With the foregoing in mind,
Within the condenser 34, the pressurized refrigerant is cooled and condensed via heat exchange with a cooling fluid (e.g., water) circulated through the plurality of tubes disposed within the shell 102. For example, the condenser 34 may include a condensing section 112 having a tube bundle 114 (e.g., a plurality of tubes, a set of tubes, etc.) extending along the length 111 of the condenser 34 and configured to direct cooling fluid therethrough.
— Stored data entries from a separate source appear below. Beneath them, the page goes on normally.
LAK with a full core hole on r²SCAN geometries run on amorphous InGaZnO4, hydroxyl's O at interstitial H (charge +1) (remark: such values missed their lab check; a learned potential made the glass; some sites aren't minima in HSE06; some sites include a lasting rearrangement of the glass) finished: first-moment (centroid) shift ΔE of the O K-edge absorption versus the same atom in the defect-free host, mean for the 8 sites coordinated to 1 In and 1 Ga = 1.00 eV, shift of the centroid of the O K-edge absorption (relative to the same atom without the defect, mean over the 8 sites where it's bonded to 1 In, 1 Ga and 1 Zn) = 0.76 eV, first-moment (centroid) shift ΔE of the O K-edge absorption versus the same atom in the defect-free host, mean for the 4 sites coordinated to 1 In and 1 Zn = 0.75 eV, first-moment (centroid) shift ΔE of the O K-edge absorption versus the same atom in the defect-free host, mean for the 11 sites coordinated to 1 In and 2 Zn = 0.95 eV
DFT-PBEsol run on perovskite PbTiO3, stress-free, space group P4mm, pseudocubic axes a ≤ b ≤ c (remark: not checked against measurements; functionals give different forms of the perovskite cell) finished: average polar displacement of Ti along a = 0.000 angstrom, average polar displacement of Ti along b = 0.000 angstrom, mean Ti polar displacement along the c axis = 0.376 angstrom
r²SCAN+rVV10 run on free-standing HfO2(111) (rhombohedral R3 parent phase, thickness of 5 cation layers), indexed on a 5.1 × 5.1 × 5.1 Å cell, at -1.5% biaxial strain, bare, faces named by its polarization as cut (remark: not checked against measurements; the film left that phase as it relaxed, and what it became depends on the search) finished: interlayer spacing between cation layers 1 and 2 (numbered from the positively polarized surface) = 2.949 angstrom, interlayer spacing between cation layers 2 and 3 (numbered from the positively polarized surface) = 3.014 angstrom, interlayer spacing between cation layers 3 and 4 (numbered from the positively polarized surface) = 3.013 angstrom, interlayer spacing between cation layers 4 and 5 (numbered from the positively polarized surface) = 2.948 angstrom
rev-vdW-DF2//r²SCAN+rVV10 run on bare cobalt(0001), reaction [C5H7O2]* + Ru(tmm)(CO)3 → [C5H7O2]Ru(tmm)(CO)2* + CO (Ru(tmm)(CO)3 = tricarbonyl(trimethylenemethane)ruthenium) at a full inhibitor layer of acetylacetone (enol) (bound by Hacac → C5H7O2* + ½ H2; 2.7 per nm²), less one molecule per cell,, A = 1.47 nm² per cell (remark: not checked against measurements; other bonds change too) finished: E(adsorbed products) − E(separated reactants) = -1.19 eV, reaction energy from the separated reactants to the separated products = -0.24 eV
DFT (LDA) run on Y-doped polar orthorhombic ZrO2 (Pca2₁) with Y on 6.25% of cation sites and charge-compensating vacancies on 1.56% of O sites, uniform switching with polar-spacer interchange, (111) film, ε_biax = -2%, one quasirandom Zr30Y2O63 cell (remark: the same calculation in r2SCAN+rVV10 missed its lab check; real films switch at far lower fields) finished: forward intrinsic coercive field (maximum-slope estimate from the switching path) = 10.8 MV/cm, intrinsic Ec from the steepest slope of the path (backward) = 8.2 MV/cm
DFT-r2SCAN run on cubic indium(III) arsenide in #216, point defect Li_In, charge state -2 finished: distance between Li and its 4 nearest As neighbours = 2.51 angstrom
ωB97M-V//ωB97X-D3(BJ) run on gas-phase dissociation BMe2(NH2)⁺ → BMe2 + NH2⁺ (remark: not checked against measurements) finished: dissociation energy D_0 = 7.34 eV
r²SCAN+rVV10 run on bare SnO2 rutile (110) surface, surface Sn atom (bonded to 5 O; 1.6 Å below the surface's top heavy atom; one of 6 alike) finished: shortest Sn-O bond distance = 1.98 angstrom, d_max(Sn–O) = 2.05 angstrom
B2GP-PLYP-D3(BJ)//ωB97X-D3(BJ) run on gas-phase dissociative electron attachment e⁻ + GeCl3(NEtMe) → GeCl3⁻ + NEtMe (remark: not checked against measurements) finished: 0 K thermochemical threshold energy = -0.66 eV
r²SCAN+rVV10 run on restructured a-Al2O3 with OH groups after adsorption of 5.4 HCl molecules per nm², surface area of 1.11 nm² per cell (remark: a rebuilt layer, which a real surface needn't reach; one patch of a glass that a learned potential made) finished: mean Bader charge on the unmodified surface, lifted Al bonded to 3 added Cl = 2.57 e, mean Bader charge of lifted surface Al bonded to 3 Cl from the added atoms, after modification = 2.50 e, Al–O bond length before modification, averaged over the intact back bonds of raised surface Al bonded to 3 added Cl = 1.832 angstrom, avg. Al–O backbond length, post-modification (intact bonds only, raised surface Al with 3 added Cl attached) = 1.789 angstrom
a collision-limit estimate on CCSD(T)//PBE0-D3(BJ) run on gas-phase reaction GeH3Cl → GeH3 + Cl (remark: not checked against measurements) finished: upper-limit estimate of log10(k∞ / s⁻¹) at T = 200 °C = -26.9, upper-limit estimate of log10(k∞ / s⁻¹) at T = 300 °C = -19.3, upper-limit estimate of log10(k∞ / s⁻¹) at T = 400 °C = -14.0
r²SCAN+rVV10 run on Al impurity replacing Hf at the 180° DW on (010) in the polar o-phase (Pca2_1) of Hf0.5Zr0.5O2, with the tetragonal pattern kept and the polar layers in register, cations ordered in planes that alternate along c, at -2% biaxial strain across the polar axis, charge -1, defect at (0, 0, 0) of the non-polar parent's cell, one defect per 53 Å² of wall finished: minimum Al bond length at the lowest-energy domain-wall site = 1.83 angstrom, Bader charge of Al at its most stable site at the domain wall = 2.59 e, shortest bond length of Al in the energetically favored domain = 1.84 angstrom, Bader charge on Al in the energetically favoured domain = 2.59 e
a mean-field microkinetic model on r²SCAN+rVV10//rev-vdW-DF2 (worse than guessing on published processes) run on thermal ALD of IrSi on Si-terminated IrSi(011) (axes b < a < c) from Ir(C2H4)2Cp, then SiHCl3, then H2, doses: 10 Pa for 2 s then 100 Pa for 10 s then 100 Pa for 10 s, with 5 s purges (remark: this model missed its lab check; growth from the precursor alone may be false; the model has no sink for the precursor's carbon, so any that stays limits growth; no sign that the precursor is stable; a dose's limit may be the assumed depth at some temperatures) finished: upper temperature limit of the ALD window (scanned from 50 to 400 °C) = 400 °C
CCSD(T)//ωB97X-D3(BJ) run on gas-phase bond fission of GeHF2Cl yielding GeF2Cl + H (remark: not checked against measurements) finished: bond dissociation energy at 0 K = 3.60 eV
scalar-relativistic r²SCAN run on an isolated pair of neutral Na and Tl atoms, lowest electronic state found, classical scattering by the repulsive part of the potential, Tl striking Na at rest, by laboratory energy (remark: not checked against measurements) finished: nuclear stopping power per unit atomic number density at 989 eV = 708 eV Å², nuclear stopping power per unit atomic number density at 2967 eV = 1280 eV Å², nuclear stopping power per unit atomic number density at 9890 eV = 2170 eV Å², nuclear stopping power per unit atomic number density at 29670 eV = 3230 eV Å²
a collision-limit estimate on ωB97M(2)//PBE0-D3(BJ) run on gas-phase reaction CrO2Cl2 → CrOCl2 + O (remark: not checked against measurements; far from the other functionals) finished: upper-limit estimate of log10(k∞ / s⁻¹) at T = 200 °C = -37.2, upper-limit estimate of log10(k∞ / s⁻¹) at T = 300 °C = -27.5, upper-limit estimate of log10(k∞ / s⁻¹) at T = 400 °C = -20.7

Specifically, as indicated by arrows 116, cooling fluid from a cooling fluid source is directed into the shell 102 of the condenser 102, and at least of portion of the cooling fluid may be directed through the tube bundle 114 of the condensing section 112. The pressurized refrigerant is directed across (e.g., over) the tube bundle 114 within the shell 102 and is condensed via heat exchange with the cooling fluid flowing through the tube bundle 114. Warm cooling fluid is discharged from the condenser 34, as indicated by arrows 118, and may be directed back to the cooling fluid source.
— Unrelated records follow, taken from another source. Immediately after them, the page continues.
Simulation summary

At the PBE level, a (11-20)-oriented Ge3SSeTe surface (P3m1, trigonal) (6.0 Å thick film) (remark: doubtful: the cells may differ in a second way, such as a distortion that only some of them made, so their differences needn't come from the stated change) shows a theoretical VBM–CBM gap of 0.49 eV.

At the HSE06@PBE level, vacancy-ordered double perovskite cesium hexaiodostannate shows a theoretical VBM–CBM gap of 0.96 eV.

According to HSEsol, Ga2In3P3As2 (R3m, rhombohedral) has a theoretical VBM–CBM gap of 0.82 eV.

According to rev-vdW-DF2, a (010)-oriented AlGaIn3P5 surface (Imm2, orthorhombic) (6.0 Å thick film) has a theoretical VBM–CBM gap of 0.31 eV.

According to PBEsol, a (110)-oriented Hg2K surface (Imma, orthorhombic) (6.5 Å thick film) has a theoretical VBM–CBM gap of 0.00 eV. Experiment gives bulk Hg2K (Imma) a band gap of 0 eV (a metal, no gap).

At the PBEsol level, a (100)-oriented GaInP2 surface (Pmn21, orthorhombic) (4.0 Å thick film) shows a theoretical VBM–CBM gap of 1.94 eV. Experiment gives bulk GaInP2 (phase not stated) a band gap of 1.8 eV.

At the HSE06@PBE level, ZnMg5S2Se3Te (Pm, monoclinic) shows a theoretical VBM–CBM gap of 2.34 eV.

According to LDA, a (111)-oriented AlSc3 surface (Pm-3m, cubic) (5.1 Å thick film) has a theoretical VBM–CBM gap of 0.00 eV.

At the r2SCAN+rVV10 level, a (110)-oriented CsCl-type FeV surface (4.0 Å thick film) (remark: doubtful) shows a theoretical VBM–CBM gap of 0.00 eV.

According to PBEsol, a (110)-oriented α-molybdenum disilicide surface (11.3 Å thick film) has a theoretical VBM–CBM gap of 0.00 eV.

According to PBEsol, a (100)-oriented InScO3 surface (C2/m, monoclinic) (17.3 Å thick film) has a theoretical VBM–CBM gap of 2.30 eV.

At the HSE06 level, a 2D sheet of bulk Janus 3R-MoSSe (layer count 2) shows a theoretical VBM–CBM gap of 1.21 eV. In experiments on MoSSe (Janus 1H monolayer, P3m1), the optical gap is 1.75 eV (monolayer, 77 K, photoluminescence).

At the r2SCAN level, the (100) face of hafnium titanate (HfTiO4) (C2/m, monoclinic) (12.1 Å thick film) shows a theoretical VBM–CBM gap of 3.42 eV. In the lab, HfTiO4 (orthorhombic, Pbcn) shows an optical gap of 3.42 eV (film, annealed, indirect allowed transition, XPS Hf:Ti 0.38:0.62, optical absorption).

According to HSE06@PBE, a (11-20)-oriented Pb3SSeTe surface (P3m1, trigonal) (8.6 Å thick film) has a theoretical VBM–CBM gap of 1.54 eV.

According to r2SCAN, a (10-10)-oriented wurtzite mercury telluride surface (15.9 Å thick film) (remark: doubtful) has a theoretical VBM–CBM gap of 0.41 eV. In the lab, bulk HgTe (phase not stated) shows a band gap of 0.0 eV (zero-gap material).

At the HSE06@PBE level, Cd6SeSTe4 (Cm, monoclinic) shows a theoretical VBM–CBM gap of 1.00 eV.

At the PBE level, Bi8PdPt3 (R-3, rhombohedral) shows a theoretical VBM–CBM gap of 0.00 eV.

According to HSEsol, a (11-20)-oriented AlInAs2 surface (P3m1, trigonal) (8.3 Å thick film) has a theoretical VBM–CBM gap of 2.11 eV.

According to PBE, a (100)-oriented In3PAs2 surface (Imm2, orthorhombic) (8.5 Å thick film) has a theoretical VBM–CBM gap of 1.04 eV. Experimentally, bulk In3PAs2 (alloy, F-43m) has a band gap of 0.7 eV (0 K, transmission edge and photoluminescence).

At the PBE0 level, Zn2CdMgSe2S2 (Cm, monoclinic) shows a theoretical VBM–CBM gap of 3.45 eV.

According to PBEsol, a (100)-oriented NbTa2C3 surface (C2/m, monoclinic) (13.3 Å thick film) has a theoretical VBM–CBM gap of 0.00 eV.

According to PW91, AuCu3-type lanthanum tristannide has a theoretical VBM–CBM gap of 0.00 eV. As measured, it has a band gap of 0 eV (a metal, no gap).

According to PBEsol, MnFe2Ni (P4mm) has a theoretical VBM–CBM gap of 0.00 eV.

According to HSE06@PBE, MoWSe2Te2 (Cm, monoclinic) has a theoretical VBM–CBM gap of 1.16 eV.

At the PBEsol level, MgCa3Se4 (Pm-3m, cubic) shows a theoretical VBM–CBM gap of 1.16 eV.

According to r2SCAN+rVV10, MoV2TaO6 (R3, rhombohedral) (remark: doubtful: the run may have ended in a false, metastable or unconverged electronic or spin state) has a theoretical VBM–CBM gap of 0.00 eV.

According to r2SCAN, the (001) face of iron(III) tantalate (FeTaO4) (P21/c, monoclinic) (7.6 Å thick film) (remark: not the ground state) has a theoretical VBM–CBM gap of 0.71 eV.

According to r2SCAN, the (11-20) surface of CdHgSSe (R3m) (8.6 Å film) has a theoretical VBM–CBM gap of 1.37 eV.

At the HSE06@PBE level, the (11-20) face of cesium dichloroiodide (CsICl2) (R-3m, rhombohedral) (15.0 Å thick film) shows a theoretical VBM–CBM gap of 3.17 eV.

At the HSE06+D3(BJ) level, the (10-10) surface of wurtzite InAs (P63mc) (7.4 Å film) shows a theoretical VBM–CBM gap of 1.46 eV. In the lab, InAs (wurtzite, P63mc) shows a band gap of 0.44 eV (nanostructure, 300 K, polarized photocurrent spectroscopy).

At the PBE level, the (010) surface of Hf2ZrCN2 (Imm2) (4.6 Å film) shows a theoretical VBM–CBM gap of 0.00 eV.

At the HSE06@PBE level, the (001) surface of ZnP2 (P41212) (18.4 Å film) shows a theoretical VBM–CBM gap of 2.13 eV. Experimentally, bulk ZnP2 (P41212) has a band gap of 2.21 eV (optical spectra).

The subcooler 100 of the condenser 34 also receives cooling fluid from the cooling fluid source for heat exchange with the refrigerant within the shell 102. More specifically, the subcooler 100 may include one or more tube bundles (e.g., sets of tubes), separate from the tube bundle 114 of the condensing section 112, and the tube bundles of the subcooler 100 circulate cooling fluid therethrough to exchange heat with the refrigerant (e.g., after the refrigerant exchanges heat with the cooling fluid directed through the tube bundle 114 of the condensing section 112). In the illustrated embodiment, the subcooler 100 includes a first pass 120 (e.g., an open pass, a first refrigerant pass) and a second pass 122 (e.g., a closed pass, a second refrigerant pass). The first pass 120 includes a first tube bundle 124 (e.g., a first set of tubes), and the second pass 122 includes a second tube bundle 126 (e.g., a second set of tubes). It should be noted that the tube bundle 114, the first tube bundle 124, and the second tube bundle 126 are illustrated schematically for clarity, and it should be understood that each of the tube bundle 114, the first tube bundle 124, and the second tube bundle 126 includes a plurality of tubes extending through the shell 102 and configured to direct a respective flow of cooling fluid therethrough.
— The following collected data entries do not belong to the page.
First-principles data

formula & space group & case & functional & result \\
\hline
Mo$_{9}$Si & C2/m, #12 & - & r2SCAN & calculated density 9.69 g/cm3; energy relative to competing phases 94 meV atom⁻¹; atomisation energy per atom 5.57 eV per atom; Fermi-level density of states 0.61 per eV per atom \\
CuCoIn2Se5 & P1 & - & r2SCAN+rVV10 & calculated density 5.98 g/cm3; energy relative to competing phases 36 meV atom⁻¹; atomisation energy per atom 3.60 eV per atom \\
CuGa2VN4 & P-3m1 & - & r2SCAN & calculated density 5.78 g/cm3; energy relative to competing phases 261 meV atom⁻¹; atomisation energy per atom 4.58 eV per atom; Fermi-level density of states 0.34 per eV per atom \\
ScPdB & Pmmm, #47 & - & r2SCAN & calculated density 6.71 g/cm3; energy relative to competing phases 72 meV atom⁻¹; atomisation energy per atom 5.61 eV per atom; Fermi-level density of states 0.37 per eV per atom \\
Ba2CuCoN2 & P21/c & - & r2SCAN & calculated density 5.72 g/cm3; energy relative to competing phases 1 meV atom⁻¹; atomisation energy per atom 4.23 eV per atom; Fermi-level density of states 0.03 per eV per atom \\
Th$_{2}$ZrNbSb$_{2}$ & Immm, #71 & - & r2SCAN & calculated density 9.40 g/cm3; energy relative to competing phases 63 meV atom⁻¹; atomisation energy per atom 5.55 eV per atom; Fermi-level density of states 0.58 per eV per atom \\
BaSc$_{2}$(SeO$_{3}$)$_{4}$ & P$\bar{1}$, #2 & - & r2SCAN+rVV10 & calculated density 4.17 g/cm3; energy relative to competing phases -23 meV atom⁻¹; atomisation energy per atom 4.96 eV per atom \\
Ti$_{3}$Mn$_{3}$Ge$_{2}$Si & P$\bar{6}$2m, #189 & - & r2SCAN & calculated density 5.99 g/cm3; atomisation energy per atom 4.64 eV per atom; Fermi-level density of states 0.42 per eV per atom \\
AlSnTaO$_{6}$ & P321, #150 & - & r2SCAN+rVV10 & calculated density 7.36 g/cm3; energy relative to competing phases 10 meV atom⁻¹ \\
CuMnRh$_{2}$O$_{5}$ & P$\bar{6}$m2, #187 & - & r2SCAN+U & calculated density 6.65 g/cm3 \\
Mn2CoSi3 & P3 & - & r2SCAN & calculated density 6.16 g/cm3; energy relative to competing phases 35 meV atom⁻¹; atomisation energy per atom 4.56 eV per atom; Fermi-level density of states 0.36 per eV per atom \\
ScInSe$_{3}$ & I4mm, #107 & - & r2SCAN+rVV10 & calculated density 5.25 g/cm3; energy relative to competing phases 234 meV atom⁻¹; atomisation energy per atom 4.08 eV per atom \\
CoSc$_{2}$VN$_{4}$ & Cmcm, #63 & - & r2SCAN & calculated density 5.22 g/cm3; energy relative to competing phases 322 meV atom⁻¹; atomisation energy per atom 5.68 eV per atom; Fermi-level density of states 0.28 per eV per atom \\
AgNiPS$_{4}$ & P4$_{2}$/mbc, #135 & - & r2SCAN+rVV10 & calculated density 3.71 g/cm3; energy relative to competing phases 99 meV atom⁻¹; atomisation energy per atom 3.68 eV per atom \\
SrCaScRuO$_{6}$ & P2$_{1}$, #4 & - & r2SCAN & calculated density 5.01 g/cm3; energy relative to competing phases 12 meV atom⁻¹; atomisation energy per atom 5.88 eV per atom \\
Tb$_{2}$FeGa$_{8}$ & P4/mmm, #123 & - & r2SCAN & calculated density 7.80 g/cm3; energy relative to competing phases 20 meV atom⁻¹; Fermi-level density of states 0.32 per eV per atom \\
NiMoO$_{4}$ & P$\bar{4}$2$_{1}$m, #113 & - & r2SCAN+U & calculated density 5.65 g/cm3 \\
W$_{3}$Sn$_{2}$ & P$\bar{3}$m1, #164 & - & r2SCAN & calculated density 11.44 g/cm3; energy relative to competing phases 48 meV atom⁻¹; atomisation energy per atom 6.04 eV per atom; Fermi-level density of states 0.28 per eV per atom \\
Sr$_{2}$Pb$_{2}$MnFeTaWO$_{12}$ & Cc, #9 & - & r2SCAN & calculated density 7.99 g/cm3; energy relative to competing phases 64 meV atom⁻¹; atomisation energy per atom 5.74 eV per atom \\
BaSn2 & P-3m1 & - & r2SCAN & calculated density 5.77 g/cm3; energy relative to competing phases -51 meV atom⁻¹; atomisation energy per atom 3.55 eV per atom; Fermi-level density of states 0.04 per eV per atom \\
NiCuSi$_{2}$ & P$\bar{4}$m2, #115 & no spin & r2SCAN & calculated density 5.89 g/cm3; atomisation energy per atom 4.73 eV per atom; Fermi-level density of states 0.183 per eV per atom \\
NaAuHfO$_{3}$ & C2/m, #12 & - & r2SCAN & calculated density 8.37 g/cm3; energy relative to competing phases 72 meV atom⁻¹; atomisation energy per atom 5.58 eV per atom \\
Ba$_{4}$TiIr$_{2}$O$_{12}$ & P6$_{3}$mc, #186 & - & r2SCAN & calculated density 7.01 g/cm3; energy relative to competing phases 38 meV atom⁻¹; atomisation energy per atom 5.49 eV per atom \\
Ca$_{5}$Au$_{2}$O$_{8}$ & P$\bar{1}$, #2 & no spin & r2SCAN & calculated density 5.52 g/cm3; atomisation energy per atom 4.85 eV per atom \\
MgZrTe$_{3}$ & R$\bar{3}$, #148 & - & r2SCAN+rVV10 & calculated density 5.52 g/cm3; energy relative to competing phases 79 meV atom⁻¹; atomisation energy per atom 4.03 eV per atom \\
TiGa$_{2}$Sn$_{2}$ & Cmmm, #65 & no spin & r2SCAN & calculated density 6.59 g/cm3; atomisation energy per atom 3.53 eV per atom; Fermi-level density of states 0.418 per eV per atom \\
SrAs3 & C2/m & - & r2SCAN & calculated density 5.08 g/cm3; energy relative to competing phases -40 meV atom⁻¹; atomisation energy per atom 3.32 eV per atom; Fermi-level density of states 0.05 per eV per atom \\
Lu2ZrO5 & P21/c & - & r2SCAN & calculated density 8.36 g/cm3; energy relative to competing phases 19 meV atom⁻¹; atomisation energy per atom 7.38 eV per atom \\
Co$_{3}$Ni$_{7}$ & C2/m, #12 & - & r2SCAN & calculated density 9.21 g/cm3; energy relative to competing phases 18 meV atom⁻¹; atomisation energy per atom 4.67 eV per atom; Fermi-level density of states 0.89 per eV per atom \\
Ba$_{3}$Zn$_{3}$N$_{4}$ & P1, #1 & no spin & r2SCAN & calculated density 5.16 g/cm3; atomisation energy per atom 3.38 eV per atom \\
SiTeO$_{5}$ & P$\bar{3}$c1, #165 & - & r2SCAN+rVV10 & calculated density 4.35 g/cm3; energy relative to competing phases 22 meV atom⁻¹; atomisation energy per atom 4.95 eV per atom \\
Au$_{2}$SbSe$_{3}$ & P$\bar{1}$, #2 & no spin & r2SCAN+rVV10 & calculated density 7.88 g/cm3; atomisation energy per atom 3.20 eV per atom \\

Similar to the tube bundle 114 of the condensing section 112, the first tube bundle 124 and the second tube bundle 126 of the subcooler 100 also extend along the length 111 of the condenser 34 and are configured to direct the cooling fluid therethrough. It should be noted that, while the illustrated embodiment includes tube bundles 114, 124, and 126 that direct the cooling fluid through the condenser 34 in a single pass of the cooling fluid through the condenser 34, other embodiments of the condenser 34 may include tube bundles configured to (e.g., individually, cooperatively) direct the cooling fluid along multiple passes of the condenser 34. In other words, the tube bundles of the condensing section 112, the first pass 120, and/or the second pass 122 may individually or cooperatively direct the cooling fluid along the length 111 of the condenser 34 multiple times (e.g., multiple passes) instead of along the length 111 of the condenser 34 a single time (e.g., a single pass) as in the illustrated embodiment.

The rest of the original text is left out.